Shreveport personal trainer, Heather Binyon, sees first-hand every day the pressure women put on themselves to meet an often self-imposed expectation.

"Everyone has insecurities. Everyone is comparing themselves to something or someone, or even to their past," she says.

Binyon also pushes her own body to reach heights of physical fitness, in order to compete in the National Physique Committee bikini competitions.

"When you compete, you have to spend all of your time planning around that everyday."

A posting of herself on Facebook, right before a competition in New York recently, was met with an overwhelmingly positive response.

But not everyone liked what they saw.

A woman, who - admittedly - doesn't know Binyon, shared the photo on her own page, and made the comment that "if this is what young women are striving to look like and judges are voting on... sad."

"People harm themselves over messages like this, that they let it get to them," says Binyon of cyberbullying.

And it didn't stop there.

Several other people commented - "nasty", "not appealing at all", "disgusting", "likely very unhealthy.. with an eating disorder."

That was the last straw for Binyon.

"Women are already so ridiculed, and I just feel like, why aren't we uplifting each other and helping each other instead of putting each other down?"

Binyon didn't take the cyber attack lightly, and fired back on social media with a response of her own.

She writes on her Facebook page - in part - "I am very healthy. I eat carbs and fats. I don't starve. Muscle isn't built without food."

She goes on to say that "any adult who would go out of their way to visit my page just to be offensive to a stranger is saddening."

"The large amount of support that I received was a blanket statement saying, we're not going to put with people bashing strangers," she tells KTBS 3 News.

The negative effects of cyberbullying can be swift and long-lasting. Mental health experts at the Center for Families in Shreveport suggest putting yourself in someone else's shoes, because the damage is often just one click away.

"That's definitely very scary. It can reach you when you're alone. You don't have to be alone or at a certain place. Like you said, it's 24 hours a day, 7 days a week," explains Britni Russell, a Licensed Professional Counselor.

She says if cyberbullying is allowed to escalate - especially in adolescents - the psychological and emotional damage can be severe.

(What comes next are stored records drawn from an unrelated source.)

First-principles data

According to PBE, V₂WTa [Fm3̄m, #225] has a density of states within about 0.2 eV of the Fermi energy of 1.302 states/eV per atom, an average v_F of 4.626 10⁵ m/s, a polycrystalline shear modulus in the Voigt-Reuss-Hill approximation of 56.47 GPa, a Hill-averaged Young's modulus of 155.7 GPa, a C11 of 313.4 GPa and a C12 of 164.6 GPa.

At the MACE-MPA-0 (machine-learned potential) level, In5N2P3 [Imm2] (-2.25% uniaxial strain along [100]) shows a strain energy of 2.942 meV/atom and a uniaxial stress σ (positive in tension) of -1.933 GPa.

In the lab, unstrained HfO2 (monoclinic, P21/c) shows a smallest direct gap of 5.61 eV (powder, 300 K, diffuse reflectance). At the HSE06@PBE level, monoclinic HfO2 [P21/c] (+2% uniaxial strain along [010], other dimensions held) shows a theoretical direct band gap of 5.895 eV.

According to PBEsol, a two-dimensional structure of TaMoO₄ (+1.5% biaxial strain in its plane) has a theoretical band-gap energy of 0.00 eV.

According to PBEsol, In₂AlAs₃ [Imm2, #44] has a calculated density of 5.081 g/cm^3, an average nearest-neighbor distance of 2.514 Å, an a-axis lattice constant of 4.201 Å, a b lattice parameter of 12.60 Å, a c-axis lattice parameter of 5.945 Å and a mean bond length between the Al site and its 4 nearest neighbours of 2.471 Å.

According to LDA, HfTa2Nb2C5 [Imm2] (remark: doubtful: it includes the strain energy of another functional's geometry) has a formation energy of -0.73 eV per atom.

According to MACE-MPA-0 (machine-learned potential), PtPd₂NiSi₄ [Pm, #6] (-1% biaxial strain in the (001) plane) has a volume per atom of 14.1 Å³ per atom.

According to HSE06@PBE, B6N5P [Cm] (+1% biaxial strain in the (010) plane) has a theoretical direct band gap of 3.013 eV.

At the r2SCAN+rVV10 level, AgIn [R3̄m, #166] shows a density of states within about 0.2 eV of the Fermi energy of 0.315 states/eV per atom.

At the WC level, HfZrO₄ [Cmmm, #65] (+3% uniaxial strain along [100], other dimensions held) shows a strain energy of 14.64 meV/atom and a uniaxial stress σ (positive in tension) of 12.00 GPa.

According to PBEsol, Cd3Zn3STe5 [Cm] (-0.5% biaxial strain in the (001) plane) has an a-axis lattice constant of 22.52 Å, a b lattice parameter of 4.300 Å, a c-axis lattice parameter of 7.198 Å, a calculated density of 5.733 g/cm^3, an average nearest-neighbor distance of 2.586 Å and a shortest S nearest-neighbour distance of 2.442 Å.

Measurements on SrTiO3 (Pm-3m) at ambient pressure find a band gap of 3.2 eV (powder, photoelectrochemical photocurrent spectrum). At the PBE0 level, cubic SrTiO₃ [Pm3̄m, #221] (at 2 GPa) shows a theoretical band-gap energy of 4.04 eV.

At the LDA level, VNbCSi [R3m] shows a formation energy of -0.48 eV per atom.

According to PBEsol, SnSb₂O₆ [R3, #146] (R3 order with 80% unlike pairs) has a volume per atom of 15.0 Å³ per atom.

In experiments on unstrained InS (β, orthorhombic, Pnnm), the band gap is 2.07 eV (indirect). At the HSE06 level, InS [I4/mcm, #140] (+2.25% uniaxial strain along [110]) shows a theoretical band-gap energy of 0.74 eV.

According to PBE, LiCuO [I4/mmm, #139] has a theoretical band-gap energy of 1.47 eV.

At the PBE0@PBE level, CdZn₃S₃Se [Cm, #8] (+1.6% biaxial strain in the (001) plane, other dimensions held) shows a theoretical direct band gap of 3.071 eV.

At the PBEsol level, Ga₅P₄As [R3m, #160] (at 0.5 GPa) shows an a-axis lattice constant of 3.872 Å, a c-axis lattice parameter of 47.41 Å, a calculated density of 4.430 g/cm^3, an average nearest-neighbor distance of 2.359 Å, a shortest As nearest-neighbour distance of 2.400 Å and a maximum distance from As to its first-shell neighbors of 2.439 Å.

At the PBE level, Si₃Ge₃N₈ [Pm, #6] (-1.2% biaxial strain in the (001) plane) shows a m_e* of 0.38 m_e.

According to PBEsol, NaBiZr₂O₆ [P4/mmm, #123] has a m_e* of 0.41 m_e.

At the rev-vdW-DF2 level, ZrSSe [P3m1] shows a formation energy of -1.57 eV per atom.

At the PBEsol level, a two-dimensional structure of ZrS₂ (-1.5% biaxial strain in its plane) (remark: without LO-TO splitting) shows a highest optical phonon frequency at Γ of 363 cm^-1.

At the LDA level, YMoSe₃ [P3m1, #156] (+2.4% biaxial strain in the (0001) plane) shows a density of states within about 0.2 eV of the Fermi energy of 0.734 states/eV per atom, a degree of spin polarisation around E_F of -10.48 % and a maximum local spin moment of 1.124 Bohr magnetons.

According to r2SCAN+rVV10, Si₃Ge₂Sn [P3m1, #156] (remark: doubtful: it includes the strain energy of another functional's geometry) has a formation energy of 0.10 eV per atom.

"It can cause a person to feel isolated, it can cause them to withdraw, feel depressed. With kids, you might see a drop in grades and overall, their health may decline."

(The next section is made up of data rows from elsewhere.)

{"compound": "BaAsF5", "space_group": "P-1", "method": "r²SCAN", "absolute value of the nuclear quadrupole coupling constant of arsenic [MHz]": 175, "highest ν_NQR(As) [MHz]": 88.0}
{"compound": "BaAg2TiO4", "space_group": "I222", "method": "r²SCAN", "absolute value of the nuclear quadrupole coupling constant of oxygen [MHz]": 2.56, "highest ν_NQR(O) [MHz]": 0.758}
{"compound": "NaBiMgCl6", "space_group": "P-31c", "method": "r2SCAN+rVV10", "absolute value of the nuclear quadrupole coupling constant of bismuth [MHz]": 46.5, "highest ν_NQR(Bi) [MHz]": 7.75, "principal EFG component Vzz at the Mg site [×10²¹ V/m²]": 0.00, "principal EFG component Vzz at the Cl site [×10²¹ V/m²]": -8.41, "quadrupole asymmetry parameter for chlorine": 0.81, "absolute value of the nuclear quadrupole coupling constant of chlorine [MHz]": 16.6}
{"compound": "Sc2Cu2Ag", "space_group": "P4/mbm", "method": "r²SCAN", "absolute value of the nuclear quadrupole coupling constant of copper [MHz]": 24.7, "highest ν_NQR(Cu) [MHz]": 12.5, "principal EFG component Vzz at the Ag site [×10²¹ V/m²]": 13.7, "quadrupole asymmetry parameter for silver": 0.00}
{"compound": "LaScNpO6", "space_group": "P-31c", "method": "r2SCAN+U", "absolute value of the nuclear quadrupole coupling constant of scandium [MHz]": 9.98, "highest ν_NQR(Sc) [MHz]": 2.14, "principal EFG component Vzz at the O site [×10²¹ V/m²]": 2.31, "quadrupole asymmetry parameter for oxygen": 0.54, "absolute value of the nuclear quadrupole coupling constant of oxygen [MHz]": 1.43, "highest ν_NQR(O) [MHz]": 0.408}
{"compound": "Ti2CoIr2PdAl2", "space_group": "P-4m2", "method": "r²SCAN", "absolute value of the nuclear quadrupole coupling constant of cobalt [MHz]": 3.15, "highest ν_NQR(Co) [MHz]": 0.674, "principal EFG component Vzz at the Al site [×10²¹ V/m²]": -0.09, "quadrupole asymmetry parameter for aluminum": 0.25, "absolute value of the nuclear quadrupole coupling constant of aluminum [MHz]": 0.326, "highest ν_NQR(Al) [MHz]": 0.097}
{"compound": "LiBaLaTeO6", "space_group": "F-43m", "method": "r²SCAN", "absolute value of the nuclear quadrupole coupling constant of oxygen [MHz]": 5.28, "highest ν_NQR(O) [MHz]": 1.49}
{"compound": "CaLa4Co", "space_group": "P21/m", "method": "r²SCAN", "absolute value of the nuclear quadrupole coupling constant of cobalt [MHz]": 44.4, "highest ν_NQR(Co) [MHz]": 9.51}
{"compound": "CsKBe2Cl6", "space_group": "C2/c", "method": "r2SCAN+rVV10", "absolute value of the nuclear quadrupole coupling constant of potassium [MHz]": 0.705, "highest ν_NQR(K) [MHz]": 0.363, "principal EFG component Vzz at the Be site [×10²¹ V/m²]": 0.98, "quadrupole asymmetry parameter for beryllium": 0.04, "absolute value of the nuclear quadrupole coupling constant of beryllium [MHz]": 1.26, "highest ν_NQR(Be) [MHz]": 0.628}
{"compound": "BaSrCu2Ge2", "space_group": "P-3m1", "method": "r²SCAN", "absolute value of the nuclear quadrupole coupling constant of strontium [MHz]": 25.5, "highest ν_NQR(Sr) [MHz]": 4.26, "principal EFG component Vzz at the Cu site [×10²¹ V/m²]": 3.69, "quadrupole asymmetry parameter for copper": 0.00, "absolute value of the nuclear quadrupole coupling constant of copper [MHz]": 19.6, "highest ν_NQR(Cu) [MHz]": 9.81}
{"compound": "LaCu2", "space_group": "I41/amd", "method": "r²SCAN", "absolute value of the nuclear quadrupole coupling constant of copper [MHz]": 28.5, "highest ν_NQR(Cu) [MHz]": 15.8}
{"compound": "Hf2ZrSn", "space_group": "P4/mmm", "method": "r²SCAN", "absolute value of the nuclear quadrupole coupling constant of zirconium [MHz]": 34.7, "highest ν_NQR(Zr) [MHz]": 10.4, "principal EFG component Vzz at the Sn site [×10²¹ V/m²]": 1.46, "quadrupole asymmetry parameter for tin": 0.00}
{"compound": "BaAu2Zn", "space_group": "R-3m", "method": "r²SCAN", "absolute value of the nuclear quadrupole coupling constant of zinc [MHz]": 20.8, "highest ν_NQR(Zn) [MHz]": 6.23}
{"compound": "MgZn4Ga2", "space_group": "P-1", "method": "r²SCAN", "absolute value of the nuclear quadrupole coupling constant of gallium [MHz]": 29.5, "highest ν_NQR(Ga) [MHz]": 15.0}
{"compound": "LaYCuZn", "space_group": "P4mm", "method": "r²SCAN", "absolute value of the nuclear quadrupole coupling constant of zinc [MHz]": 2.89, "highest ν_NQR(Zn) [MHz]": 0.868}
{"compound": "Rb2LiAg3F12", "space_group": "R-3", "method": "r²SCAN", "absolute value of the nuclear quadrupole coupling constant of lithium [MHz]": 0.024, "highest ν_NQR(Li) [MHz]": 0.012, "principal EFG component Vzz at the Ag site [×10²¹ V/m²]": -21.3, "quadrupole asymmetry parameter for silver": 0.07}
{"compound": "NiSbTe", "space_group": "Pmn21", "method": "r²SCAN", "absolute value of the nuclear quadrupole coupling constant of antimony [MHz]": 323, "highest ν_NQR(Sb) [MHz]": 96.8, "principal EFG component Vzz at the Te site [×10²¹ V/m²]": -16.9, "quadrupole asymmetry parameter for tellurium": 0.76}
{"compound": "C16H16Cl2GaNO3", "space_group": "P-1", "method": "r2SCAN+rVV10", "absolute value of the nuclear quadrupole coupling constant of gallium [MHz]": 58.8, "highest ν_NQR(Ga) [MHz]": 29.4}
{"compound": "LaNi3Ga4", "space_group": "P4/mmm", "method": "r²SCAN", "absolute value of the nuclear quadrupole coupling constant of gallium [MHz]": 14.7, "highest ν_NQR(Ga) [MHz]": 7.92}
{"compound": "Rb2UI2Br4", "space_group": "C2/m", "method": "r2SCAN+U", "absolute value of the nuclear quadrupole coupling constant of iodine [MHz]": 173, "highest ν_NQR(I) [MHz]": 51.4, "principal EFG component Vzz at the Br site [×10²¹ V/m²]": 6.51, "quadrupole asymmetry parameter for bromine": 0.08, "absolute value of the nuclear quadrupole coupling constant of bromine [MHz]": 48.6, "highest ν_NQR(Br) [MHz]": 24.3}
{"compound": "CoGa2S4", "space_group": "I-42m", "method": "r²SCAN", "absolute value of the nuclear quadrupole coupling constant of gallium [MHz]": 1.58, "highest ν_NQR(Ga) [MHz]": 0.790, "principal EFG component Vzz at the S site [×10²¹ V/m²]": -10.1, "quadrupole asymmetry parameter for sulfur": 0.56, "absolute value of the nuclear quadrupole coupling constant of sulfur [MHz]": 17.0, "highest ν_NQR(S) [MHz]": 8.94}
{"compound": "SrErCuTe3", "space_group": "Cmcm", "method": "r2SCAN+rVV10", "absolute value of the nuclear quadrupole coupling constant of copper [MHz]": 3.83, "highest ν_NQR(Cu) [MHz]": 2.01}
{"compound": "CaLaAl3O7", "space_group": "P21", "method": "r²SCAN", "absolute value of the nuclear quadrupole coupling constant of lanthanum [MHz]": 86.3, "highest ν_NQR(La) [MHz]": 18.3}
{"compound": "SrInAl", "space_group": "Pnma", "method": "r²SCAN", "absolute value of the nuclear quadrupole coupling constant of indium [MHz]": 41.7, "highest ν_NQR(In) [MHz]": 6.47, "principal EFG component Vzz at the Al site [×10²¹ V/m²]": -0.58, "quadrupole asymmetry parameter for aluminum": 0.94, "absolute value of the nuclear quadrupole coupling constant of aluminum [MHz]": 2.04, "highest ν_NQR(Al) [MHz]": 0.546}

Instead of deleting immediately, Russell suggests notating any cyberbullying, in case law enforcement intervention is required.

"It's also good to take a record of messages or pictures or instances of [cyber]bullying, and record the time and date that it happened."

Despite the personal attack on her appearance, Binyon considers this an opportunity to remind women - not just her clients - that body image is a state of mind.

"I try to express to them that it helps them be a better family member, a better wife and a better mother, because they're healthier, they're happier, they have more energy."

It should be noted that the woman who shared the original photo on Facebook did reach out to Binyon later through a private message to apologize, but Binyon stresses the importance of thinking twice before you click.

"I'm secure enough in myself and my appearance that I can stand up for what I feel is right. But others may not be so strong, and that's what's so dangerous."

Cyberbullying is being taken much more seriously now than in previous years.

It's illegal in Louisiana to maliciously "abuse, torment, or intimidate" anyone electronically who is under the age of eighteen.

Parents can have a vital impact on preventing, identifying, and stopping cyberbullying with their kids.

According to the National Crime Prevention Council, parents should keep their home computer in a busy area of their house.

Also, set up email and chat accounts with your children. Make sure that you know their screen names and passwords, and that they don't include any personal information in their online profiles.

And discuss cyberbullying with your children and ask if they have ever experienced it or seen it happen to someone.